*INSTRUCTIONS TO FOLLOW:* List each distinct dollar amount given in the passage below about Paygo and the Senate, in order of first appearance.

*SELECTED PASSAGE:*

○ ○ ○

I say “they want to look like they’re concerned” because the Senate has tried Paygo before, and it accomplished nothing. Paygo was in force from 1991 through 2002, During that period, the Senate approved $700 billion in entitlement expansions and tax cuts that were not paid for, in violation of the Paygo principle. They did it by adding to each bill a clause stating that the bill was an “emergency” bill, the exception permitted in Paygo. And yes, Democrats, the Republicans controlled the Senate for a good portion of that period. There are guilty parties on both sides.

Last week, true to form, the Senate proposed a $15 billion extension of unemployment and other benefits for which only $5 billion was paid for in the bill. They excused the other $10 billion by declaring the bill an “emergency” bill. And this is where Sen. Bunning jumped in.

Sen. Harry Reid, Majority Leader, attempted to pass the extension bill, which was actually a House bill (H.R. 4691,) by unanimous consent. Bunning simply stood up and said “I object.” This prevents the bill from passing by unanimous consent, and requires debate, cloture, and a roll call vote instead. What Bunning insisted on, in his objection, was that the Senate add specific measures to the bill that would explain where the $10 billion was going to come from; he suggested that they designate $10 billion from the TARP funds that have not been spent yet.

○ ○ ○

*GIVEN MATERIAL:*
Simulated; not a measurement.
{"formula": "BaPtZn3", "space_group": "Cmcm", "property": "optical response and colour of a metal", "method": {"name": "r²SCAN", "program": "dft", "known_error": "In our tests on 21 metals, its reflectance near 633 nm missed the measured one by 4 percentage points in the median, but by 19 to 28 in copper, TiN and AuAl₂, and in an earlier test by 38 in VN."}, "notes": ["The spectrum is that of independent particles, without local fields or spin–orbit coupling. The free electrons' damping isn't calculated, but taken as 0.1 eV. The transitions between bands are smeared by 0.1 eV, and their lifetimes, which would smooth peaks and dips, are left out.", "A reflectance is a flat surface's at normal incidence, and the colour is that of its mirror reflection in daylight. They and ε are means over polarisations. The film is free-standing and has that mean ε, and the sunlight is AM1.5G. The sphere is far smaller than the wavelength, and a value for a range is a mean over photon energy.", "The lowest plasmon is taken as the first energy at which ε₁ rises through zero with an ε₂ under 2, or under 5 if that zero is sharp. The strongest peak of energy loss can lie far higher. Over 8 eV ε₁ often grazes zero, so the plasmon can be many eV wide, and another zero could have counted. Its energy hasn't been tested against measurement."], "caution": "The crystal's structure or ground state is in some doubt; see the notes after the results.", "values": {"unscreened_plasma_energy_of_free_electrons_eV": 3.8, "least_unscreened_plasma_energy_over_polarisations_eV": 2.47, "polarisation_of_plasmon_and_onset": "along a", "lowest_plasmon_eV": 10.17, "interband_onset_eV": null, "reflectance_percent": {"450 nm": 43, "550 nm": 57, "633 nm": 65, "650 nm": 65}, "permittivity_at_633_nm": {"ε1": -9.3, "ε2": 12}, "interband_ε2": {"0.5 eV": 59, "0.75 eV": 49, "1 eV": 36, "1.25 eV": 24, "1.5 eV": 20, "2 eV": 11, "3 eV": 6.7, "5 eV": 5.4}, "plasmonic_quality_−ε1/ε2_at_633_nm": 0.75, "colour_CIELAB": {"L*": 81, "a*": 2, "b*": 15, "C*": 15}, "sunlight_absorbed_by_an_opaque_piece_percent": 38, "daylight_through_a_10_nm_film_percent": 41, "width_of_hyperbolic_range_eV": 0.0, "absorption_of_a_small_sphere_in_water_um2_per_um3": {"400 to 700 nm": 29, "700 to 1350 nm": 5.5}, "mean_interband_ε2_from_800_to_2500_nm": 36}, "structure": {"cell": {"a": 4.345, "b": 17.111, "c": 5.975}, "sites": [["Ba", "4c", 0, 0.0761, 0.25], ["Pt", "4c", 0, 0.828, 0.25], ["Zn", "4c", 0, 0.4155, 0.25], ["Zn", "8f", 0, 0.2886, 0.0204]], "relaxed_in": "r²SCAN", "starting_structure": "a calculated one from the Alexandria database"}, "ground_state": {"method": "r²SCAN", "program": "dft", "energy_above_hull_meV_per_atom": 37, "magnetic_order": "none"}, "notes_on_the_results": {"notes": ["The free electrons' plasma energy is 3.80 eV (4.7 along a, 2.5 along b and 3.9 along c). The plasmon is given for light polarised along a, where the crystal conducts best. That polarisation's ε₁ first rises through zero at 3.75 eV, but with an ε₂ of 5.9 that is too damped to count as a plasmon. The lowest zero that is sharp, or has little loss, is the plasmon at 10.17 eV.", "For light polarised along a, the ε₂ of the transitions between bands is already over 1 at 0.3 eV, the lowest energy that is looked at, so no onset is given. A clear window, in which it stays under 1 just above the plasmon, is looked for only where the plasmon lies under 5 eV.", "At 633 nm, depending on the polarisation, it reflects 70% along a, 62% along b and 62% along c, a contrast of 9 points by the unrounded values.", "The absorption of a small sphere of it in water has no strong, clear peak between 0.5 and 5 eV, but rises to 83 μm² per μm³ by 5 eV. The sphere's plasmon needs ε₁ near −3.5 and a small ε₂.", "From 2.93 eV to 3.75 eV, ε₁ is negative for one polarisation and positive for another, and that is the widest of several such stretches. But to count as hyperbolic it has to be larger in size than ε₂ in both, and no such range is 0.05 eV wide. Within that stretch it comes nearest at 3.36 eV, where ε is −2.9 + 6.4i along a, 0.43 + 7.1i along b and 2.3 + 6.1i along c.", "The remaining notes are on the crystal's structure and ground state.", "Another structure of this formula, one from OQMD in space group Imma, lies 36 meV per atom below the crystal."]}, "run_times": {"this_property": ["r²SCAN single point with independent-particle optics (10 atoms, 288 k-points, 149 bands, k·p interpolation between the k-points): 3.6 min on 4 vCPUs (Intel Xeon)."]}}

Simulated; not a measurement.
{"formula": "HfZr2Se6", "space_group": "P-3m1", "property": "infrared spectrum", "method": {"name": "r²SCAN+rVV10, from the harmonic vibrations at Γ and the Born charges, with the response to a field in r²SCAN", "program": "dft", "known_error": "In our tests of r²SCAN on 200 measured infrared and Raman lines of 41 crystals, half of the frequencies were within 1.6% and nine in ten within 7%, soft ones worst, but no intensity was compared with a measurement."}, "notes": ["By symmetry, the optical modes are 4A1g + 4Eg, seen in Raman spectra alone; and 4A2u + 4Eu, seen in infrared spectra alone.", "Only a few kinds of bond are examined in naming a mode's motion, so it may also stretch others.", "The lines are at their harmonic, transverse frequencies. Stability away from Γ wasn't calculated. Intensities are areas, averaged over directions and for a mole of the formula as it's written. A relative one has the largest as 100, and is null where symmetry forbids the line. Brackets give the direction of the field that is absorbed. Only the main shares of the kinetic energy are given.", "The values leave out spin–orbit coupling.", "The remaining notes are on the crystal's structure and ground state.", "With spin–orbit coupling a gap in r²SCAN+rVV10 is usually too narrow, so it needn't be nearer the real one than the gap without."], "caution": "Some of these results are doubtful; see the notes after them.", "values": {"infrared_active_lines": 8, "strongest_line_cm-1": 117, "its_intensity_km_per_mol": 3051, "total_intensity_km_per_mol": 4677, "highest_polar_longitudinal_frequency_cm-1": 266, "lines": [{"frequency_cm-1": 19, "symmetry": "Eu (⊥ c)", "relative_intensity": 0, "raman_active": false, "kinetic_energy": "Se 51%, Hf 33%, Zr 15%"}, {"frequency_cm-1": 22, "symmetry": "Eg", "relative_intensity": null, "raman_active": true, "kinetic_energy": "Se 62%, Zr 38%"}, {"frequency_cm-1": 36, "symmetry": "A2u (∥ c)", "relative_intensity": 0, "raman_active": false, "kinetic_energy": "Se 52%, Hf 33%"}, {"frequency_cm-1": 40, "symmetry": "A1g", "relative_intensity": null, "raman_active": true, "kinetic_energy": "Se 63%, Zr 37%"}, {"frequency_cm-1": 107, "symmetry": "Eu (⊥ c)", "relative_intensity": 48, "raman_active": false, "kinetic_energy": "Se 54%, Hf 45%", "motion": "stretches Hf–Se"}, {"frequency_cm-1": 117, "symmetry": "Eu (⊥ c)", "relative_intensity": 100, "raman_active": false, "kinetic_energy": "Zr 62%, Se 37%", "motion": "stretches Zr–Se"}, {"frequency_cm-1": 119, "symmetry": "Eg", "relative_intensity": null, "raman_active": true, "kinetic_energy": "Zr 62%, Se 38%", "motion": "stretches Zr–Se"}, {"frequency_cm-1": 147, "symmetry": "Eu (⊥ c)", "relative_intensity": 0, "raman_active": false, "kinetic_energy": "Se 100%"}, {"frequency_cm-1": 148, "symmetry": "Eg", "relative_intensity": null, "raman_active": true, "kinetic_energy": "Se 100%"}, {"frequency_cm-1": 152, "symmetry": "Eg", "relative_intensity": null, "raman_active": true, "kinetic_energy": "Se 100%", "motion": "stretches Hf–Se"}, {"frequency_cm-1": 192, "symmetry": "A2u (∥ c)", "relative_intensity": 0, "raman_active": false, "kinetic_energy": "Se 100%"}, {"frequency_cm-1": 194, "symmetry": "A1g", "relative_intensity": null, "raman_active": true, "kinetic_energy": "Se 100%"}, {"frequency_cm-1": 199, "symmetry": "A1g", "relative_intensity": null, "raman_active": true, "kinetic_energy": "Se 100%", "motion": "stretches Hf–Se"}, {"frequency_cm-1": 224, "symmetry": "A2u (∥ c)", "relative_intensity": 2, "raman_active": false, "kinetic_energy": "Se 53%, Hf 45%", "motion": "stretches Hf–Se"}, {"frequency_cm-1": 259, "symmetry": "A2u (∥ c)", "relative_intensity": 3, "raman_active": false, "kinetic_energy": "Zr 61%, Se 38%", "motion": "stretches Zr–Se"}, {"frequency_cm-1": 267, "symmetry": "A1g", "relative_intensity": null, "raman_active": true, "kinetic_energy": "Zr 63%, Se 37%", "motion": "stretches Zr–Se"}]}, "structure": {"cell": {"a": 3.776, "c": 18.574}, "sites": [["Hf", "1a", 0, 0, 0], ["Zr", "2c", 0, 0, 0.3333], ["Se", "2d", "1/3", "2/3", 0.0834], ["Se", "2d", "1/3", "2/3", 0.418], ["Se", "2d", "1/3", "2/3", 0.7515]], "relaxed_in": "r²SCAN+rVV10", "starting_structure": "a calculated one, made by putting other elements into a structure from the Materials Project or the Crystallography Open Database and relaxing it with the learned potential PET-OMat"}, "ground_state": {"method": "r²SCAN+rVV10", "program": "dft", "energy_above_hull_meV_per_atom": 1, "magnetic_order": "none"}, "notes_on_the_results": {"notes": ["The Born charges, as means over directions and each element's atoms, are 5.18 for Hf, 5.39 for Zr and −2.66 for Se. A line's dipole needn't follow from the mean Born charges, since their principal values run from 1.95 to 6.80 for Hf, from 1.87 to 7.14 for Zr and from −3.57 to −0.92 for Se.", "The lowest vibration at Γ, at 19 cm⁻¹, is too near zero to tell whether the crystal would distort.", "The remaining notes are on the crystal's structure and ground state.", "The crystal's relaxation moved far from the starting structure.", "At its size, the gap in r²SCAN+rVV10 is typically 20 to 40% too narrow, by our tests, and can be under half the real one."]}, "run_times": {"this_property": ["r²SCAN+rVV10 finite-difference Γ-point phonons with their ground state (9 atoms, 144 k-points): 50 s on 16 vCPUs (AMD EPYC).", "r²SCAN DFPT permittivity and Born charges with their ground state (9 atoms, 144 k-points, 576-point k-mesh for the density and further k-points of its own for the field's response): 5.0 min on 4 vCPUs (Intel Xeon Platinum 8488C).", "Together these used 33 vCPU-minutes."]}}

○ ○ ○

*SOLUTION TO THIS TASK:* $700 billion, $15 billion, $5 billion, $10 billion